Non-Bloch Band Theory of Non-Hermitian Systems

In spatially periodic Hermitian systems, such as electronic systems in crystals, the band structure is described by the band theory in terms of the Bloch wave functions, which reproduce energy levels for large systems with open boundaries. In this paper, we establish a generalized Bloch band theory in one-dimensional spatially periodic tight-binding models. We show how to define the Brillouin zone in non-Hermitian systems. From this Brillouin zone, one can calculate continuum bands, which reproduce the band structure in an open chain. As an example, we apply our theory to the non-Hermitian Su-Schrieffer-Heeger model. We also show the bulk-edge correspondence between the winding number and existence of the topological edge states.

Figure 1

Schematic figure of the band structure (a) in a finite open chain with various system sizes $L$, and (b) in the generalized Bloch Hamiltonian. The vertical axis represents the distribution of the complex energy $E$.

Figure 2

(a) Non-Hermitian SSH model. The dotted boxes indicate the unit cell. (b)–(d) Generalized Brillouin zone $C_{\beta }$ of this model. The values of the parameters are (b) $t_2=1$, $t_3=1/5$, ${\gamma }_1=4/3$, and ${\gamma }_2=0$, with (b-1) $t_1=1.1$ and (b-2) $t_1=-1.1$; (c) $t_1=0.3$, $t_2=1.1$, $t_3=1/5$, and ${\gamma }_1=0$, with (c-1) ${\gamma }_2=4/3$ and (c-2) ${\gamma }_2=-4/3$; and (d) $t_2=0.5$, $t_3=1/5$, ${\gamma }_1=5/3$, and ${\gamma }_2=1/3$, with (d-1) $t_1=0.3$ and (d-2) $t_1=-0.3$.

Figure 3

Phase diagram and bulk-edge correspondence with $t_3=1/5,{\gamma }_1=5/3$, and ${\gamma }_2=1/3$. (a) Phase diagram on the $t_1-t_2$ plane. The blue region represents that the winding number is 1, and the orange region represents that the system has exceptional points. Along the black arrow in (a) with $t_2=1.4$, we show the results for (b) the winding number, (d) energy bands in a finite open chain, and (e) the continuum bands from the generalized Brillouin zone $C_{\beta }$. The edge states are shown in red in (d). (c) shows ${\ell }_{+}$ (red) and ${\ell }_{-}$ (blue) on the $\mathit{R}$ plane with $t_1=1$ and $t_2=1.4$.

Figure 4

Phase diagram and bulk-edge correspondence with $t_1=0$, $t_2=1$, and $t_3=1/5$. (a) Phase diagram on the ${\gamma }_1-{\gamma }_2$ plane.
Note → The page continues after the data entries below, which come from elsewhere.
RbKAuAs in Ama2, (110) surface, 4.9 Å film / vdW-DF3-opt1 / electron affinity (EA) 2.40 eV
AlBN2 in Pc, (010) face, film thickness 11.3 Å / r²SCAN+rVV10 / electron affinity (EA) 1.82 eV
KLiTe2Zn in I-4m2, (100) face, film thickness 17.3 Å / DFT-HSE06 / electron affinity (EA) 2.86 eV
rock-salt silver monochloride in Fm-3m, (001) face, film thickness 16.3 Å / DFT-r2SCAN / electron affinity (EA) 4.17 eV; vs experiment: AgCl (Fm-3m): electron affinity 3 eV
S6Sn2Te in P-31m, ultrathin sheet, 1 layer thick / HSE06+D3 / electron affinity (EA) 4.71 eV
RbCaSb in P4/nmm, (100) surface, 16.0 Å film / DFT-HSE06 / electron affinity (EA) 2.11 eV
AlBCu2Se4 in I-4, (100) face, film thickness 13.4 Å / DFT-PBEsol / electron affinity (EA) 4.92 eV
SnHgSe2 in R3m, sheet, 3 layers / DFT-HSE06 (remark: doubtful: the run may have ended in a false, metastable or unconverged electronic or spin state) / electron affinity (EA) 4.15 eV
BiInSb2Te6, sheet / DFT-PBEsol (remark: doubtful) / electron affinity (EA) 4.81 eV
PbSSeSn in Cm, (010) face, film thickness 12.6 Å / DFT-PBEsol / electron affinity (EA) 3.54 eV
LaTlSeTe in R3m, (11-20) surface, 6.7 Å film / DFT-r2SCAN / electron affinity (EA) 3.07 eV
BiCa2F in P21/c, (110) face, film thickness 10.6 Å / DFT-r2SCAN / electron affinity (EA) 2.81 eV
anatase hafnium dioxide, (110) face, film thickness 7.0 Å / DFT-PBEsol / electron affinity (EA) 2.51 eV; vs experiment: HfO2 (phase not stated): electron affinity 2.7 eV
Cd2GeSe4 in I-42m, (101) face, film thickness 5.2 Å / HISS / electron affinity (EA) 3.50 eV
Ge2Si in C2, (100) face, 8.3 Å thick hydrogen-passivated film / DFT-r2SCAN (remark: doubtful: the cell isn't fully relaxed) / electron affinity (EA) 3.37 eV
Bi2Se2Te in Immm, (100) face, film thickness 12.7 Å / DFT-HSE06 / electron affinity (EA) 4.15 eV
monoclinic NaSbS2 in C2/c, (001) surface, 14.2 Å film / HSEsol / electron affinity (EA) 3.81 eV
CdPSSe2, ultrathin sheet / WC / electron affinity (EA) 4.29 eV
Pb4CdTe5, (100) film, about 8 Å thick ({322} on the underlying cubic axes), with S for the outermost Te / DFT-PBEsol / electron affinity (EA) 4.10 eV
alpha-cristobalite GeO2 in P41212, (100) surface, 12.5 Å film / TM / electron affinity (EA) 4.64 eV
AgKSe in P4/nmm, (100) face, film thickness 8.9 Å / DFT-HSE06 / electron affinity (EA) 2.51 eV
CdMgTe3Zn in Imm2, (010) face, film thickness 8.9 Å / HISS / electron affinity (EA) 3.27 eV
Mg3Zn3S5Se in Cm, (010) surface, 17.7 Å film / DFT (LDA) / electron affinity (EA) 3.86 eV
Cd2SnSiP4 in I-4, (100) surface, 8.6 Å film / DFT-HSE06 / electron affinity (EA) 3.92 eV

First-principles data

With SevenNet-l3i5 (machine-learned potential), we obtain for HfZr2CN2 (Immm) a volume of 12.4 Å³/atom.

With PBE, we obtain for ZnSnN2 (zinc tin nitride) (R3m) a volume of 14.0 Å³/atom.

With LDA, we obtain for NaFeO2 (sodium ferrite) (R-3m) a volume of 9.0 Å³/atom. Experimentally, NaFeO2 (Pna21) has a volume of 13.60 Å³/atom (diffraction).

Calculations on Ca2TiSnO6 (I4/m) with SevenNet-l3i5+D3(BJ) (machine-learned potential) yield a volume of 12.0 Å³/atom.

Calculated properties

InF3 [R-3c] by r²SCAN -> electrons per atom (filled shells, In 5s) 0.4, band centre from the valence band top (filled shells, In 5s) -3.86 eV, electrons per atom (filled shells, In 5p) 0.5, band centre from the valence band top (filled shells, In 5p) -2.04 eV, electrons per atom (filled shells, F 2p) 5.6, band centre from the valence band top (filled shells, F 2p) -0.99 eV
Sc2La2Ge2C [I4/mmm] by r²SCAN -> electrons per atom (filled shells, La 5d) 2.0, electrons per atom (filled shells, La 4f) 0.2, band centre from the Fermi level (filled shells, La 4f) -1.61 eV, electrons per atom (filled shells, Sc 3d) 1.7, electrons per atom (filled shells, Ge 4s) 1.4, band centre from the Fermi level (filled shells, Ge 4s) -8.01 eV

Ni3PdSi4 [P21/m] was studied in phonons alone in r2SCAN, at 300 K, where its r2SCAN electron mean free path at 300 K equals 10.1 nm.
Within DFT (r2SCAN), La3Mo2N6 [I4/mmm] is found to have an E_form of -1.25 eV per atom.
Within phonons alone in r2SCAN, at 300 K, NbTcAl [P4/nmm] is found to have a r2SCAN electron mean free path at 300 K of 11.9 nm.
BaGeS3 [P21/c] was studied in hybrid DFT (HSE06), where its calculated minimum direct band gap equals 3.15 eV.
Within strained cells' stresses (r2SCAN), RbCuHfSe3 [Cmcm] (temperature: 600, bands: hse06, carriers: electrons, doping: 19) is found to have a longitudinal modulus M passed to AMSET of 71 GPa.
Within hybrid DFT (HSE06), MgHfN2 [I41/amd] is found to have a calculated minimum direct band gap of 1.78 eV.
Within DFT (r2SCAN), Nb3SbTe3 [P63/m] is found to have a calculated density of 7.13 g/cc, a decomposition energy (negative if stable) of 3 meV/atom, a cohesive energy (E_coh) of 4.59 eV per atom and a DOS at the Fermi level of 0.35 per eV per atom.
BaLaGaO4 [P212121] was studied in a fit to the RPA's screening (on r2SCAN's bands), where its screening parameter equals 1.40 Å⁻¹.
YMoB4 [Pbam] was studied in DFT (r2SCAN), where its volume per atom equals 10.6 A^3/atom. Measurements on it find a volume of 10.51 Å³/atom (diffraction).
DyTiSbO6 [P312] was studied in hybrid DFT (HSE06), where its volume per atom equals 12.4 A^3/atom.
MgNi3B [Pm-3m] was studied in DFT-PBEsol, where its bulk modulus equals 167 GPa.
antiperovskite Er3AlC was studied in DFT (r2SCAN), where its calculated density equals 8.09 g/cc, its decomposition energy (negative if stable) equals -92 meV/atom and its DOS at the Fermi level equals 0.09 per eV per atom.
Cs4Ti3S14 [C2/c] was studied in r2SCAN's bands fitted to HSE06's (with spin-orbit coupling), where its band gap E_g used in the calculation (HSE06 including spin–orbit interaction, overlap counted as negative) equals 2.28 eV.
Sc2TiO5 [Cmc21] was studied in DFT (r2SCAN), where its κ_ph,a (300 K, r2SCAN BTE) equals 9.38 W/(m K), its lattice thermal conductivity along the b axis at 300 K (BTE, r2SCAN) equals 7.71 W/(m K), its lattice thermal conductivity along [001] at 300 K obtained by solving the BTE with r2SCAN force constants equals 9.33 W/(m K), its κ-weighted median phonon MFP (r2SCAN, BTE, 300 K) equals 50.0 nm, its isotopically pure average lattice thermal conductivity at 300 K (r2SCAN, BTE) equals 8.82 W/(m K) and its four-phonon contribution to the total scattering rate of heat-carrying phonons at 300 K (BTE, r2SCAN) equals 8.6 %.
Within DFT (r2SCAN), Zr2FeNi6(26-1) [C2/m] is found to have a WF of 3.96 eV.
Within DFT (r2SCAN), Th3C2Cl [P63/mmc] is found to have a volume per atom of 21.4 A^3/atom.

Formula & Symmetry & System & Method & Remark & Result & measured \\
\hline
CrB-type tantalum monoboride & - & (001)-oriented surface, d_slab = 9.4 Å & DFT-r2SCAN & - & work function 3.6 eV & TaB (Cmcm): work function = 2.9 eV \\
Mg2Si2Zn & P2/c, monoclinic & (001)-oriented surface, d_slab = 6.7 Å & PBE+D4 & doubtful: it includes the strain energy of another functional's geometry & surface energy 1.0 J/m2 & - \\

Computed values

With r²SCAN, we obtain for Co<sub>2</sub>Fe<sub>5</sub> [R-3m] a maximum magnetic moment on an individual atom of 3.00 Bohr magnetons, a magnetization of 2.50 T, a magnitude of the spin polarisation of the Fermi-level density of states of 6 % and an energy change from FM to the most stable non-FM ordering of 200 meV per magnetic atom.

With r²SCAN, we obtain for V<sub>2</sub>B<sub>2</sub>C [R-3m] a maximum magnetic moment on an individual atom of 0.39 Bohr magnetons, a magnetization of 0.00 T, a magnitude of the spin polarisation of the Fermi-level density of states of 0.00 % and an energy change from FM to the most stable non-FM ordering of -6 meV per magnetic atom.

Calculations on LiVAu6 [Fm-3m] with r²SCAN yield a maximum magnetic moment on an individual atom of 2.65 Bohr magnetons, a magnetization of 0.30 T, a magnitude of the spin polarisation of the Fermi-level density of states of 9 % and an energy change from FM to the most stable non-FM ordering of 134 meV per magnetic atom.

Calculations on CoCaO<sub>3</sub> [Pnma] with r²SCAN yield a maximum magnetic moment on an individual atom of 0.79 Bohr magnetons, a magnetization of 0.23 T and an energy change from FM to the most stable non-FM ordering of 1 meV per magnetic atom.

Calculations on Mn<sub>4</sub>CaO<sub>5</sub> [I-4] with r2SCAN+U yield a maximum magnetic moment on an individual atom of 3.98 Bohr magnetons, a magnetization of 0.00 T and an energy change from FM to the most stable non-FM ordering of -139 meV per magnetic atom.

Calculations on Ta3Co2Ni4Zn3 [P-3m1] with r²SCAN yield a maximum magnetic moment on an individual atom of 1.40 Bohr magnetons, a magnetization of 0.00 T, a magnitude of the spin polarisation of the Fermi-level density of states of 0.00 % and an energy change from FM to the most stable non-FM ordering of -49 meV per magnetic atom.

Calculations on tricobalt tetraselenide [C2/m] with r2SCAN+rVV10 yield a maximum magnetic moment on an individual atom of 2.04 Bohr magnetons, a magnetization of 0.00 T, a magnitude of the spin polarisation of the Fermi-level density of states of 0.00 % and an energy change from FM to the most stable non-FM ordering of -63 meV per magnetic atom.

With r2SCAN+U, we obtain for BaMn<sub>2</sub>VO<sub>8</sub>As [R3] a maximum magnetic moment on an individual atom of 4.21 Bohr magnetons, a magnetization of 0.00 T and an energy change from FM to the most stable non-FM ordering of -47 meV per magnetic atom.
Computed values

Sr₂BeP₂ (space group Cmc2₁), (150) surface plane; r2SCAN; surface formation energy: 0.70 J/m^2
Cu₂Mn₃O₈ (space group C2/m); r2SCAN+U; calculated density: 5.32 g/cm³; energy relative to the most stable decomposition products: 12 meV per atom [measured: density = 5.23 g/cm³ (monoclinic, single crystal, directly measured density, not X-ray)]
Ni₆AlSi (space group Fm3̄m), (111) surface plane, slab: large; r2SCAN; r²SCAN adsorption energy of H₂O: -0.48 eV; r²SCAN adsorption energy of NH₃: -0.89 eV; ΔEad(H₂O) − ΔEad(NH₃) from DFT with r²SCAN: 0.407 eV
Ca2Ni2H5 (space group P4/mmm), interstitial He; r2SCAN; binding energy of a single interstitial He atom: -2.03 eV; relaxation volume of one He interstitial: 9.2 Å3; He-induced change in net cell magnetic moment (one atom added): 0.00 μB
At the WC level, VIrRh₂ (#123) (remark: doubtful: it includes the strain energy of another functional's geometry) shows a ΔE_mix vs. Pm3̄m VIr₃ and Pm3̄m VRh₃ of -5.758 meV atom⁻¹.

Simulation summary

non-crystalline InGaZnO4, O atom (bonded to 2 In and 1 Ga; 3.77 Å from the defect) (the lower in coupling of 2 such) at interstitial H (charge +1; as a hydroxyl; nearest metals Ga at 2.3 Å, In at 2.7 Å, In at 2.8 Å, Ga at 2.8 Å and In at 3.0 Å) by r2SCAN (remark: such values missed their lab check; a learned potential made the glass) => quadrupole coupling C_Q of ¹⁷O 5.72 MHz, field-gradient asymmetry η 0.39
{"compound": "AlH2 adsorbed on Al/Ni-terminated NiAl(110)", "method": "rev-vdW-DF2", "d_min(Al–Ni), adsorbate Al to surface Ni [Å]": 2.35, "shortest Al(adsorbate)–Al(surface) bond length [Å]": 2.82, "d_min(H–Ni), adsorbate H to surface Ni [Å]": 1.55, "max. Al-H bond length (adsorbate) [Å]": 1.87}
{"compound": "the reaction IrI3* → IrI2* + I* on Al/Ir-terminated IrAl(110)", "method": "optB88-vdW//rev-vdW-DF2", "remark": "this method puts whole depositions too far uphill", "reaction energy E_rxn, non-interacting separate adsorbates [eV]": -0.41}
{"compound": "InGaZnO₄ in a low-density amorphous state at 5.24 g/cm³", "system": "Zn atom (bonded to 4 O; 3.65 Å from the defect) at an O vacancy holding two H (charge 0; as two H on metals; the missing O was bonded to 2 Ga and 1 Zn; nearest metals Zn at 1.7 Å, Ga at 2.0 Å, Ga at 2.7 Å, Zn at 2.8 Å and Zn at 3.5 Å)", "method": "LAK on r2SCAN geometries", "remark": "such values missed their lab check; a learned potential made the glass; includes a lasting rearrangement of the glass", "⁶⁷Zn NQCC (C_Q) [MHz]": 34.9}
{"compound": "the gas-phase dissociative electron attachment e⁻ + AlMe2(NH2) → AlMe(NH2) + CH3⁻", "method": "B2GP-PLYP-D3(BJ)//ωB97X-D3(BJ)", "remark": "not checked against measurements", "thermodynamic threshold energy at 0 K [eV]": 3.55}
{"compound": "amorphous In-Zn oxide (In:Zn = 5:1)", "system": "O atom (bonded to 3 In and 1 Zn; to 2 In and 1 Zn without the defect; 3.51 Å from the defect) at interstitial H (charge -1; as H on metal; nearest metals In at 1.9 Å, In at 2.3 Å, Zn at 2.6 Å, Zn at 2.9 Å and In at 3.2 Å)", "method": "HSE06 on r2SCAN geometries", "remark": "such values missed their lab check; a learned potential made the glass; usually not the lowest form at this charge", "C_Q(¹⁷O) [MHz]": -1.88}
{"compound": "single Pb atom on freestanding graphene containing a 21.8° tilt grain boundary composed of 5-7 rings", "system": "where the atom settles on the sheet", "method": "r2SCAN+rVV10", "remark": "the spin state depends on the k-mesh", "Hirshfeld spin moment of Pb [Bohr magnetons]": 1.03, "spin moment of the whole cell (N↑ − N↓) [Bohr magnetons]": 1.95}
{"compound": "a-In₂O₃", "system": "In atom (bonded to 5 O; 3.76 Å from the defect) at an O vacancy holding one H (charge +1; as H on metal; the missing O was bonded to 3 In; nearest metals In at 2.0 Å, In at 2.2 Å, In at 2.5 Å, In at 3.2 Å and In at 3.7 Å)", "method": "LAK on r2SCAN geometries", "remark": "such values missed their lab check, which had only other elements; a learned potential made the glass; the sign means little, as η is near 1", "nuclear quadrupole interaction constant C_Q(¹¹⁵In) [MHz]": -194}
{"compound": "orthorhombic La₃Sn₇", "space_group": "Cmmm", "system": "at the r2SCAN equilibrium geometry, lattice constants ordered a < c < b", "method": "DFT-PBEsol", "areal ballistic conductance for transport normal to the (111) plane [×10¹⁵ S/m²]": 0.330}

The blue region represents that the winding number is 1, and the orange region represents that the system has exceptional points. (b) Energy bands calculated along the green arrow in (a) with ${\gamma }_2=1.4$. Note that ${\gamma }_c\simeq 1.89$. The edge states are shown in red. (c),(d) Loops ${\ell }_{+}$ (red) and ${\ell }_{-}$ (blue) on the $\mathit{R}$ plane. The values of the parameters are (c) ${\gamma }_1=-1$ and ${\gamma }_2=1.4$, and (d) ${\gamma }_1=2.1$ and ${\gamma }_2=1.4$. Note that ${\ell }_{-}$ passes the origin in (d), which corresponds to exceptional points.